June 1 Icebergs in LeConte Bay
It is easy to spot the entrance to LeConte Bay. Be on the lookout for a fleet of icebergs grounded on the entry reef extending from the north shore. In some previous years we have seen huge armadas of bergs
drifting along Frederick Sound just outside Petersburg Harbor, but not this
year. No, today we had to travel 23nm southeast of town to view the calved
icebergs at the source.
We wove our way through floating bergs, keeping a
cautious distance from the larger ones since the bulk of their mass is unseen,
hidden underwater by the cloudy celadon-colored, glacial-melt water. Several
smaller bergs rolled over, unstable as the warmer seawater melted part of the
underwater mass resulting in a top-heavy condition.

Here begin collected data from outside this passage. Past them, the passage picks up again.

Simulation summary

Formula, Space group, Theory, Remark, Result, experiment
Ti4IrAu, "P4/mmm, no. 123", PET-OMat-S (machine-learned potential), -, isotropic shear modulus μ (Hill approximation) 60.45 GPa; E_Hill 159.2 GPa; elastic modulus C11 224.9 GPa; elastic modulus C12 97.51 GPa; elastic modulus C13 128.4 GPa; elastic modulus C33 158.3 GPa, -
HfTi2GeC4, "P3m1, no. 156", DFT-PBEsol, -, isotropic shear modulus μ (Hill approximation) 55.65 GPa; E_Hill 149.9 GPa; elastic modulus C11 263.7 GPa; elastic modulus C12 131.7 GPa; elastic modulus C13 126.5 GPa, -
Ag2Al2S3Se, C2, MACE-MPA-0+D3(BJ) (machine-learned potential), -, isotropic shear modulus μ (Hill approximation) 13.76 GPa; E_Hill 38.46 GPa; VRH Poisson's ratio 0.397; longitudinal acoustic velocity (polycrystalline average) 4.354 km s⁻¹; polycrystalline shear wave velocity 1.799 km s⁻¹; Debye temperature Θ_D from the average sound velocity 217.2 K, -
NbPd6Ga, P4/mmm, MACE-MPA-0 (machine-learned potential), -, isotropic shear modulus μ (Hill approximation) 79.57 GPa; E_Hill 207.8 GPa; elastic modulus C11 261.2 GPa; elastic modulus C12 140.0 GPa; elastic modulus C13 140.9 GPa; elastic modulus C33 242.2 GPa, -
ScRu2GeP, "I4mm, no. 107", PET-MAD-S 1.6 (machine-learned potential), -, isotropic shear modulus μ (Hill approximation) 66.36 GPa; E_Hill 174.1 GPa; elastic modulus C11 255.8 GPa; elastic modulus C12 102.5 GPa; elastic modulus C13 103.9 GPa; elastic modulus C33 256.9 GPa, -
Na2TiTeO6, R-3, MACE-MPA-0 (machine-learned potential), -, isotropic shear modulus μ (Hill approximation) 38.19 GPa; E_Hill 104.9 GPa; elastic modulus C11 265.9 GPa; elastic modulus C12 83.39 GPa; elastic modulus C13 74.55 GPa; elastic modulus C33 245.7 GPa, -
ZnCu3O4, "Pmm2, no. 25", rVV10, doubtful, isotropic shear modulus μ (Hill approximation) 24.83 GPa; E_Hill 67.77 GPa; VRH Poisson's ratio 0.364, -
BaSr3ZnAu, Pmm2, MACE-MPA-0 (machine-learned potential), -, isotropic shear modulus μ (Hill approximation) 7.34 GPa; E_Hill 19.69 GPa; largest normal-mode wavenumber at the simulation cell's Brillouin-zone center 111.7 1/cm; VRH Poisson's ratio 0.340; longitudinal acoustic velocity (polycrystalline average) 2.583 km s⁻¹; polycrystalline shear wave velocity 1.271 km s⁻¹, -
cadmium aluminum oxide, "Pnma, no. 62", DFT-PBEsol, -, isotropic shear modulus μ (Hill approximation) 103.2 GPa; E_Hill 265.6 GPa; VRH Poisson's ratio 0.288; longitudinal acoustic velocity (polycrystalline average) 7.721 km s⁻¹; polycrystalline shear wave velocity 4.216 km s⁻¹, -
Ca2SiGeO6, "Fm-3m, no. 225", rigid-ion Morse (force field), -, isotropic shear modulus μ (Hill approximation) 114.9 GPa; E_Hill 294.5 GPa; largest normal-mode wavenumber at the simulation cell's Brillouin-zone center 999.9 1/cm; VRH Poisson's ratio 0.281; longitudinal acoustic velocity (polycrystalline average) 9.099 km s⁻¹; polycrystalline shear wave velocity 5.020 km s⁻¹, -
PdInO2, "R-3m, no. 166", SevenNet-0 (machine-learned potential), -, isotropic shear modulus μ (Hill approximation) 23.31 GPa; E_Hill 65.91 GPa; elastic modulus C11 149.1 GPa; elastic modulus C12 90.98 GPa; elastic modulus C13 114.4 GPa; elastic modulus C33 281.4 GPa, -
rock-salt rubidium hydride, -, PET-OMAD-S (machine-learned potential), -, isotropic shear modulus μ (Hill approximation) 9.05 GPa; E_Hill 22.69 GPa; elastic modulus C11 30.86 GPa; elastic modulus C12 7.51 GPa; elastic modulus C44 7.63 GPa; largest normal-mode wavenumber at the simulation cell's Brillouin-zone center 697.1 1/cm, -
Nb2W3C2N3, P3m1, PET-OMAD-S (machine-learned potential), -, isotropic shear modulus μ (Hill approximation) 189.5 GPa; E_Hill 478.1 GPa; elastic modulus C11 568.0 GPa; elastic modulus C12 199.3 GPa; elastic modulus C13 196.8 GPa; elastic modulus C33 694.4 GPa, -
RbAuS, "Cmcm, no. 63", DFT-PBEsol, -, isotropic shear modulus μ (Hill approximation) 7.26 GPa; E_Hill 18.81 GPa; VRH Poisson's ratio 0.296; longitudinal acoustic velocity (polycrystalline average) 2.055 km s⁻¹; polycrystalline shear wave velocity 1.107 km s⁻¹, -
H2InCl5, "P1, no. 1", PET-OMAD-S+D3(BJ) (machine-learned potential), -, isotropic shear modulus μ (Hill approximation) 4.94 GPa; E_Hill 12.02 GPa; VRH Poisson's ratio 0.216, -
magnesium orthogermanate, "I-42m, no. 121", DFT-PBEsol, -, isotropic shear modulus μ (Hill approximation) 28.24 GPa; E_Hill 75.93 GPa; elastic modulus C11 118.6 GPa; elastic modulus C12 73.20 GPa; elastic modulus C13 71.80 GPa, "Mg2GeO4 (spinel, Fd-3m): shear modulus 110 GPa (single crystal, 298 K)"
In2Si, "I4/mcm, no. 140", SevenNet-l3i5 (machine-learned potential), doubtful: it relaxed to a cell whose proportions differ from the given one's by over 8%, isotropic shear modulus μ (Hill approximation) 5.51 GPa; E_Hill 16.00 GPa; elastic modulus C11 62.10 GPa; elastic modulus C12 49.83 GPa; elastic modulus C13 51.23 GPa; elastic modulus C33 56.05 GPa, -
Zr2GaSb3, "P-4m2, no. 115", PET-MAD-S 1.6 (machine-learned potential), -, isotropic shear modulus μ (Hill approximation) 51.28 GPa; E_Hill 127.7 GPa; elastic modulus C11 126.5 GPa; elastic modulus C12 54.64 GPa; elastic modulus C13 58.08 GPa; elastic modulus C33 162.8 GPa, -
InGaAl3Sb5, "R3m, no. 160", PET-MAD-S 1.6 (machine-learned potential), -, isotropic shear modulus μ (Hill approximation) 25.08 GPa; E_Hill 64.14 GPa; elastic modulus C11 86.35 GPa; elastic modulus C12 31.33 GPa; elastic modulus C13 26.11 GPa; elastic modulus C33 94.89 GPa, -
Mg3PI3, "Pm, no. 6", DFT-PBEsol, -, isotropic shear modulus μ (Hill approximation) 8.29 GPa; E_Hill 21.74 GPa; VRH Poisson's ratio 0.311; longitudinal acoustic velocity (polycrystalline average) 2.981 km s⁻¹; polycrystalline shear wave velocity 1.562 km s⁻¹, -
LiNaNb2O6, "Pmm2, no. 25", DFT-PBEsol, -, isotropic shear modulus μ (Hill approximation) 65.41 GPa; E_Hill 168.1 GPa; VRH Poisson's ratio 0.285; longitudinal acoustic velocity (polycrystalline average) 7.230 km s⁻¹; polycrystalline shear wave velocity 3.963 km s⁻¹, -
CsYSe2, "R3m, no. 160", PET-OMat-S (machine-learned potential), -, isotropic shear modulus μ (Hill approximation) 18.85 GPa; E_Hill 47.67 GPa; elastic modulus C11 59.84 GPa; elastic modulus C12 21.09 GPa; elastic modulus C13 18.09 GPa; elastic modulus C33 69.17 GPa, -
Ta2NbIn, "P4/mmm, no. 123", MACE-MPA-0 (machine-learned potential), -, isotropic shear modulus μ (Hill approximation) 58.57 GPa; E_Hill 156.8 GPa; elastic modulus C11 207.6 GPa; elastic modulus C12 133.6 GPa; elastic modulus C13 134.9 GPa; elastic modulus C33 239.4 GPa, -
LiYSn2, "I4/mmm, no. 139", PET-OMat-S (machine-learned potential), -, isotropic shear modulus μ (Hill approximation) 17.52 GPa; E_Hill 47.04 GPa; elastic modulus C11 71.23 GPa; elastic modulus C12 32.81 GPa; elastic modulus C13 36.37 GPa; elastic modulus C33 101.5 GPa, -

The bergs grew more closely packed as we traveled farther up
the bay, finally stopping us just before the last s-bend. We didn’t make it all
of the way up to the face of LeConte glacier, never even saw it. It didn't matter, we thoroughly
enjoyed our morning iceberg cruise in LeConte Bay anyway.
Photo: Nobeltec Navigation display - the red arrowed line shows our route, the green boat figure represents the boat's location. |
Photo: dots on the radar screen represent the largest icebergs in a one-mile range of the boat. The curving solid masses whow the shoreline. |
Factoids from the 2015 Petersburg Viking Visitor Guide:
*-LeConte Bay and LeConte Glacier were named in 1887 for Joseph LeConte, professor of geology at the University of California.

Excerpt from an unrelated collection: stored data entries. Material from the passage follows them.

Computed values

## Si3N4, Na migration by the interstitial mechanism, β-phase, charge +1
r2SCAN results
remark: this method missed its lab check
migration barrier (along [0 0 1]): 0.01 eV

## Au in Fm-3m, Re migration by the vacancy mechanism, fcc, on Au's site, paired with a vacancy of Au
r2SCAN results
migration barrier (in all three dimensions): 1.21 eV
top of the highest hop in which the guest moves: 1.21 eV
activation energy of diffusion: 1.59 eV
vacancy formation energy: 0.46 eV
solute-vacancy binding energy (positive if they attract): 0.08 eV

## ZnTe, migration of the gallium interstitial, q = +1
HSE06 results
remark: this method missed its lab check
migration barrier (in all three dimensions): 1.23 eV

## Al in Fm-3m, W migration by the vacancy mechanism, fcc, on Al's site, paired with a vacancy of Al
r2SCAN results
migration barrier (in all three dimensions): 2.75 eV
top of the highest hop in which the guest moves: 2.75 eV
activation energy of diffusion: 3.43 eV
vacancy formation energy: 0.79 eV
solute-vacancy binding energy (positive if they attract): 0.10 eV

## monoclinic ZrO2, migration of the fluorine interstitial, q = -1
r2SCAN results
remark: The lowest form's or the saddle's largest moves, in the smaller cell and then in HSE06, add up to over 0.8 Å, so HSE06's value is less sure
migration barrier (within the (1 0 0) plane): 1.44 eV
upper bound on the migration barrier (in all three dimensions): 2.29 eV

## cubic BaNbO3, oxygen vacancy migration, path: the easiest
r2SCAN on a learned potential's paths results
migration barrier: 2.11 eV

## ordered zinc-blende SiGe, migration of the potassium interstitial, q = +1
HSE06 results
migration barrier (in all three dimensions): 1.52 eV

## zinc-blende BAs, migration of the indium interstitial, q = +1
HSE06 results
remark: In r2SCAN another form that isn't compact lies up to 0.4 eV below the one that the barrier counts from; this method missed its lab check
migration barrier (at least along [1 0 0]): 2.50 eV

## SnO2 in P42/mnm, Pt migration by the interstitial mechanism, rutile, charge +2
r2SCAN results
migration barrier (along [0 0 1]): 1.14 eV
upper bound on the migration barrier (in all three dimensions): 1.56 eV

## orthorhombic Si2N2O, migration of the chlorine interstitial, q = +1
r2SCAN results
remark: this method missed its lab check
migration barrier (along [0 0 1]): 0.76 eV

## polar orthorhombic HfO2, migration of the aluminum interstitial, q = +1
RPA+ on HSE06's orbitals results
remark: this method missed its lab check
migration barrier (along [0 0 1]): 2.12 eV

## hcp Ti, rhenium–vacancy pair moving on the titanium sublattice
r2SCAN results
migration barrier (within the (0 0 1) plane): 0.83 eV
top of the highest hop in which the guest moves: 0.83 eV
upper bound on the migration barrier (in all three dimensions): 0.92 eV
activation energy of diffusion: 2.91 eV
vacancy formation energy: 2.34 eV
solute-vacancy binding energy (positive if they attract): 0.26 eV

## 4H-SiC, boron–vacancy pair moving on the silicon sublattice, q = 0, unpaired electrons: 1
r2SCAN results
migration barrier (within the (0 0 1) plane): 6.41 eV
top of the highest hop in which the guest moves: 5.85 eV
upper bound on the migration barrier (in all three dimensions): 7.00 eV

## Ga2O3, Na migration by the interstitial mechanism, β-phase, charge +1
HSE06 results
remark: this method missed its lab check
migration barrier (along [0 1 0]): 0.37 eV

## monoclinic Hg2Ge2AsP3 in No. 5, migration of the mercury interstitial, ion charge: 2, path: the easiest
r2SCAN on a learned potential's paths results
migration barrier: 0.60 eV

## rutile GeO2, migration of the hydrogen interstitial, q = +1
RPA+ on r2SCAN's orbitals results
remark: this method missed its lab check
migration barrier (along [0 0 1]): 0.79 eV

## zircon-type ZrSiO4, nitrogen–vacancy pair moving on the oxygen sublattice, q = -1
RPA+ on HSE06's orbitals results
remark: At the highest saddle the closed shell isn't the lowest electronic state; this method missed its lab check
migration barrier (in all three dimensions): 4.08 eV

## garnet Y3Al5O12, migration of the carbon interstitial, q = +4
RPA+ on r2SCAN's orbitals results
remark: this method missed its lab check
migration barrier (in all three dimensions): 2.19 eV

## bulk 2H-MoS2, migration of the ruthenium interstitial, q = 0
r2SCAN results
remark: At the highest saddle the closed shell isn't the lowest electronic state; If the spin changes on the way, to 2 unpaired electrons, the barrier in r2SCAN could be as low as 0.87 eV; If the spin changes on the way, to 2 unpaired electrons, the barrier in HSE06 could be as low as 0.78 eV
migration barrier (within the (0 0 1) plane): 1.23 eV

## monoclinic PdP2 in No. 15, migration of the phosphorus interstitial, path: the easiest
r2SCAN on a learned potential's paths results
migration barrier: 0.97 eV

## θ-Al2O3, migration of the chromium interstitial, q = 0, unpaired electrons: 4
r2SCAN results
migration barrier (along [0 1 0]): 0.09 eV
upper bound on the migration barrier (within the (2 0 1) plane): 2.52 eV
upper bound on the migration barrier (in all three dimensions): 2.58 eV

## MgO, migration of the nickel interstitial, q = +2, unpaired electrons: 2
HSE06 results
migration barrier (in all three dimensions): 0.29 eV

## ZnO, nickel–vacancy pair moving on the zinc sublattice, q = -2, unpaired electrons: 2
RPA+ on HSE06's orbitals results
remark: this method missed its lab check
migration barrier (within the (0 0 1) plane): 1.03 eV

## diamond-cubic C, migration of the potassium interstitial, q = +1
HSE06 results
migration barrier (in all three dimensions): 2.62 eV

*-LeConte Glacier… is perhaps the most studied glacier in the world. For 23 consecutive years student teams from PHS have surveyed the face and tracked the glacier’s movement.
*-The snowfield above the glacier runs up the Stikine River valley.It has the distinction of being the southernmost active tidewater glacier in North America.
*-The spring of 1998 saw the waters of Frederick Sound choked with bergs after a half-mile of ice from the glacier calved into the bay.
*-LeConte Glacier (is like) a tube of toothpaste. The more snow pack and weight that compresses the ice further up the valley, the more ice advances into the bay.
*-For the past decade, the face of the glacier has remained stable… within an average distance of 92 yards of its 1999 position. It’s tendency is to move forward with the spring melts, retreating again in the fall. LeConte has retreated 1.2 miles since 1991.
*-In some places the ice has been measured at 4400 feet thick.
*-At the terminus, about 200 feet of ice rise above sea level, and 800 feet are hidden below the waterline of the bay.